The EU this month made important statements within days of each other on two key issues in its relationship with China. One concerns the granting of Market Economy Status (MES) to China, which was widely expected to follow China’s completion in December this year of a 15 year transition period at the WTO. The other was a response to the Permanent Court of Arbitration’s ruling against China in a dispute with the Philippines over territorial claims in the South China Sea.
Coming so soon after the existential shock of the Brexit referendum, the two statements are an important signal of EU solidarity and resilience. But the large differences between them also highlight the relative strength and weakness of the European Union itself.
Most striking is the position agreed by the College of Commissioners on July 20 regarding China’s MES, explained by European Commission Vice-President Jyrki Katainen in a press conference the following day. Katainen shoved aside the question of MES, saying “it is better to forget this concept because our approach is entirely different.”
Instead, while complying with international law by discarding the anti-dumping rules set for China during the WTO transition period, the Commission is developing a new set of rules for trade defence – WTO-proof in that it will apply to all trade partners – to take into account “state meddling into any given country or sector”. It plans to reinforce anti-dumping instruments, including potentially discarding the ‘lesser duty rule’ that has limited the EU’s ability to impose punitive anti-dumping duties.
This decision is notable for several reasons: first, it essentially followed a Franco-German position paper on the reform of trade defence instruments that has reportedly gained much traction among member states. Second – and contrary to predictions made by some media (notably the Financial Times in the UK and Les Echos in France) - it concurred with the EU Parliament’s resolution in May this year, which rejected MES.
Third, there is no report of major opposition from any member state to this. Of course, Jyrki Katainen himself notes that the specific decisions on trade defence instruments remain to be taken before the end of the year. And while dropping the issue of MES obviates the need for a co-decision between the European Commission, Parliament and Council, those specific measures will require a co-decision, including agreement of a qualified majority of member states, which will test the solidarity seen thus far.
The other important statement, which came on July 15 in response to the Permanent Court of Arbitration’s ruling against China on South China Sea issues, was much less convincing. The Court’s award has taken the world, and presumably China, by surprise. There was a general sense that the ruling would go badly for China, but there had been no prediction that the Court would rule against China on all of the 15 issues brought by the Philippines. It was also a surprise that the Court used such strong and clear language to deny in detail any case made by China to excuse itself from the ruling.
In ruling so adamantly, the Court has drawn a line strictly based on law, ignoring political considerations of China’s strength. China’s international partners, however, do not have this luxury, and now face the embarrassment of having to choose between their commitment to international law and their relationship with China by upholding or ignoring the ruling.
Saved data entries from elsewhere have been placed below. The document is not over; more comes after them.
{"formula": "Mo (110), bare", "case": "reaction AcOH → C2H3O* + O* + H* (in which further bonds part too; AcOH = acetic acid), cell footprint 1.12 nm²", "xc": "optB88-vdW//r2SCAN+rVV10", "remark": "r2SCAN+rVV10 missed its lab check on barriers; the adsorbed molecule has a nearly broken bond", "activation barrier (from the adsorbed state) [eV]": 0.53}
{"formula": "Be + Tl system (two neutral atoms in free space)", "case": "lowest state found, impact parameter b = 0, vs. E_cm", "xc": "scalar-relativistic LDA", "remark": "not checked against measurements; lacks spin-orbit coupling, which matters here", "distance of closest approach (at 1 eV) [Å]": 1.816, "distance of closest approach (at 3 eV) [Å]": 1.646, "distance of closest approach (at 10 eV) [Å]": 1.379, "distance of closest approach (at 30 eV) [Å]": 1.113, "distance of closest approach (at 100 eV) [Å]": 0.838, "distance of closest approach (at 300 eV) [Å]": 0.613}
{"formula": "CH3C(CH2)NH2 adsorbed on the Ni/Si termination of NiSi(111)", "xc": "optB88-vdW//rev-vdW-DF2", "remark": "the same calculation in rev-vdW-DF2 missed its lab check on binding energies", "harmonic free energy of adsorption at 10 Pa (200 °C) [eV]": -0.77, "harmonic free energy of adsorption at 10 Pa (300 °C) [eV]": -0.46, "harmonic free energy of adsorption at 10 Pa (400 °C) [eV]": -0.16}
{"formula": "B1-phase Al0.83Sc0.17N with La occupying 8.33% of cation sites", "case": "fully relaxed Al36Sc8La4N48 supercell, one special quasi-random structure", "xc": "r2SCAN+rVV10", "effective coordination number of N": 4.9, "mean bond length of N [Å]": 2.061}
{"formula": "O-vacancy defect in an a-In-Zn-O film composition of In:Zn = 1:5 (atomic)", "case": "realization no. 6 of the 150-atom cell", "xc": "HSE06 + transition-state theory with r2SCAN prefactors", "remark": "a learned potential made the glass; not checked against measurements", "log10 of the defect's diffusivity in cm²/s (at 100 °C, Fermi level at the conduction band minimum, with trapping at charge 0)": -16.2, "log10 of the defect's diffusivity in cm²/s (at 200 °C, Fermi level at the conduction band minimum, with trapping at charge 0)": -13.2, "log10 of the defect's diffusivity in cm²/s (at 300 °C, Fermi level at the conduction band minimum, with trapping at charge 0)": -11.3, "log10 of the defect's diffusivity in cm²/s (at 400 °C, Fermi level at the conduction band minimum, with trapping at charge 0)": -10.0}
{"formula": "W (110), bare", "case": "reaction nPrCOOH → C4H7O2* + H* (by C-H scission; nPrCOOH = butanoic acid), cell footprint 1.13 nm²", "xc": "r2SCAN+rVV10", "C-H distance at the transition state (a bond that the reaction breaks) [Å]": 1.52, "lower bound on the transition state's imaginary frequency [cm-1]": 950}
{"formula": "gas-phase reaction AsCl2I → AsCl2 + I", "xc": "r2SCAN-D4//PBE0-D3(BJ)", "bond dissociation enthalpy at 298 K [kJ/mol]": 188.0}
{"formula": "β-Si3N4(0001) with 6.0 NH2 and 6.0 NH per nm²", "case": "Hf atom (in H6HfN3; bonded to 3 N, and to 3 N of the surface) of the adsorbed product of the step N-HfCl(NH2)2* + NH3 → N-Hf(NH2)3* + HCl (earlier: HfCl4 binds at N-H and loses Cl as HCl, then NH3 replaces the grafted group's Cl with NH2, releasing HCl (twice)), coverage 0.67 per nm²", "xc": "r2SCAN+rVV10", "remark": "the product may have lower forms", "shortest bond length Hf-N [Å]": 2.09, "longest bond length Hf-N [Å]": 2.11, "shortest bond length Hf-N (to the surface) [Å]": 2.19, "longest bond length Hf-N (to the surface) [Å]": 2.41, "height above the adsorbate-free surface's top heavy atom [Å]": 0.8}
{"formula": "monoclinic (P21/c) Hf0.5Zr0.5O2 with Gd on 6.25% of the cation sites and compensating vacancies on 1.56% of the O sites", "case": "clamped to the polar phase's (001) plane at -2% biaxial strain, in its own lowest orientation, one quasi-random Hf15Zr15Gd2O63 cell", "xc": "r2SCAN+rVV10", "effective coordination number of Gd": 6.7, "mean bond length of Gd [Å]": 2.272, "effective coordination number of Hf": 6.5, "mean bond length of Hf [Å]": 2.105, "effective coordination number of Zr": 6.5, "mean bond length of Zr [Å]": 2.119}
{"formula": "Cu (111), bare", "case": "reaction Ru(dmbd)(CO)3 → Ru(dmbd)(CO)2* + CO* (Ru(dmbd)(CO)3 = tricarbonyl(2,3-dimethylbutadiene)ruthenium) at a full inhibitor layer of acetylacetone (enol) (bound by Hacac → C5H7O2* + ½ H2; 2.7 per nm²), less one molecule per cell,, A = 1.48 nm², P = 10 Pa", "xc": "transition-state theory on r2SCAN+rVV10", "remark": "not checked against measurements; from a constrained structure, not a true saddle; the inhibitors move aside, over an unknown barrier; with estimated vibrations", "Arrhenius activation energy of the reaction from the adsorbed state (250 °C) [eV]": 0.25, "log10 of the prefactor of the reaction from the adsorbed state in s⁻¹ (250 °C)": 11.1, "log10 of the rate constant of the reaction from the adsorbed state in s⁻¹ (250 °C)": 8.6, "log10 of the reverse rate constant in s⁻¹ (250 °C)": 6.8, "log10 of the forward rate per site in s⁻¹, ignoring the reverse reaction (250 °C)": 3.2}
{"formula": "C54 titanium disilicide", "sg": "Fddd, #70", "case": "(Cr_Ti–V_Ti) defect complex, in the most stable geometry along its diffusion pathway", "xc": "r²SCAN", "remark": "a rival form or path lies close; not checked against measurements", "relaxation volume [Å³]": -11.5}
{"formula": "gaseous FeF(CO)2", "case": "name: dicarbonylfluoroiron", "xc": "ωB97M-V//ωB97X-D3(BJ)", "remark": "not checked against measurements; unsure, as CCSD(T) disagrees; a ground state's spin is unsure; spin-contaminated", "adiabatic electron affinity [eV]": 1.64}
{"formula": "TiN(100) (clean surface)", "case": "reaction iPrOH → OiPr* + H* (by O-H scission, with the H going to the surface's N; iPrOH = isopropanol), cell footprint 1.16 nm²", "xc": "r2SCAN+rVV10", "H-N distance at the transition state (a bond that the reaction forms) [Å]": 1.26, "O-H distance at the transition state (a bond that the reaction breaks) [Å]": 1.27, "lower bound on the transition state's imaginary frequency [cm-1]": 1066, "zero-point correction to the transition-state energy (relative to the separated reactants) [eV]": -0.13}
{"formula": "gaseous Y(EtCp)2", "case": "name: bis(ethylcyclopentadienyl)yttrium", "xc": "binary-encounter-Bethe (BEB) theory on Hartree-Fock orbitals with an ωB97M-V threshold", "remark": "not checked against measurements; Hartree-Fock's electronic state may differ from DFT's", "peak total electron-impact ionization cross section [Å²]": 36.7, "electron energy at the peak of the ionization cross section [eV]": 70}
{"formula": "gaseous V(OMe)4", "case": "name: tetramethoxovanadium", "xc": "ωB97M-V without VV10//ωB97X-D3(BJ)", "remark": "not checked against measurements", "mean static electronic polarizability [Å³]": 16.2}
{"formula": "gas-phase dissociative ionization e⁻ + Ta(NtBu)(NMe2)2 → Ta(NMe2)2⁺ + NtBu + 2 e⁻", "xc": "r2SCAN-D4//ωB97X-D3(BJ)", "remark": "not checked against measurements; a ground state's spin is unsure", "thermochemical threshold energy at 0 K [eV]": 11.46}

It is almost inconceivable that any state would take it upon themselves to militarily enforce the ruling, but few statements have been as cautious and restrained as the EU’s. In contrast with a stronger declaration in March against the militarization of the South China Sea, the High Representative stated that the EU and its member states “acknowledge the award… (but) do not take a position on sovereignty aspects relating to claims.”
This softer position is partly explained by the fact that the Court is setting a precedent that has implications worldwide – including in Europe – by severely restricting the basis on which states can lay claim to offshore territories known as exclusive economic zones (EEZs).
This is a welcome and healthy development: perversely, the 1982 UN Convention on the Law of the Sea (UNCLOS) created a whole new category of international quarrels overnight when it introduced the concept of EEZs, which extend 200 nautical miles beyond the traditional boundary of territorial seas. The Court’s recent ruling on the South China Sea clarifies some of those quarrels and also reduces the ability of UNCLOS signatory states to exempt themselves from the Court’s proceedings.
At least three EU member states have cause for concern over these developments. France, with the world’s second largest maritime domain and claims on EEZs, may find it has a problem in the Indian Ocean with its co-called Scattered Islands, claimed by Madagascar and Mauritius. Croatia withdrew in 2015 from an arbitration process with Slovenia on its maritime border around Piran Island. And Greece has seen the Court deny jurisdiction in a similar case with Turkey in 1976, a case directly cited by China’s official statement after the recent ruling.
This presented a thorny problem for the EU Council, which had to find language without implications on the above cases. But according to informed participants, the biggest obstacle was Hungary’s determination to fight for China inside the Council - evidence of the success of Chinese bilateral lobbying. Even the language from the March declaration could not be agreed upon again, and instead was included merely as an annex to the new resolution.
In light of these constraints, it is striking that the Council arrived at a common position within three days, and especially on the heels of the EU-China Summit on July 12-13. Three conclusions should be drawn from this. First, the stress created by Brexit did not break the EU’s decision process in the weeks that followed. Second, any action that does not require unanimity or a qualified majority, but merely a Commission position, is likely to be stronger. And third, unfortunately, EU action on the core areas of economic and trade issues is still infinitely more efficient than that on foreign and security policy. This is a strong argument in favour of retaining executive control over economic and trade policy within the commission, rather than reverting to decisions by member states. The cost of collective decision-making, it would seem, is watered down decisions and statements.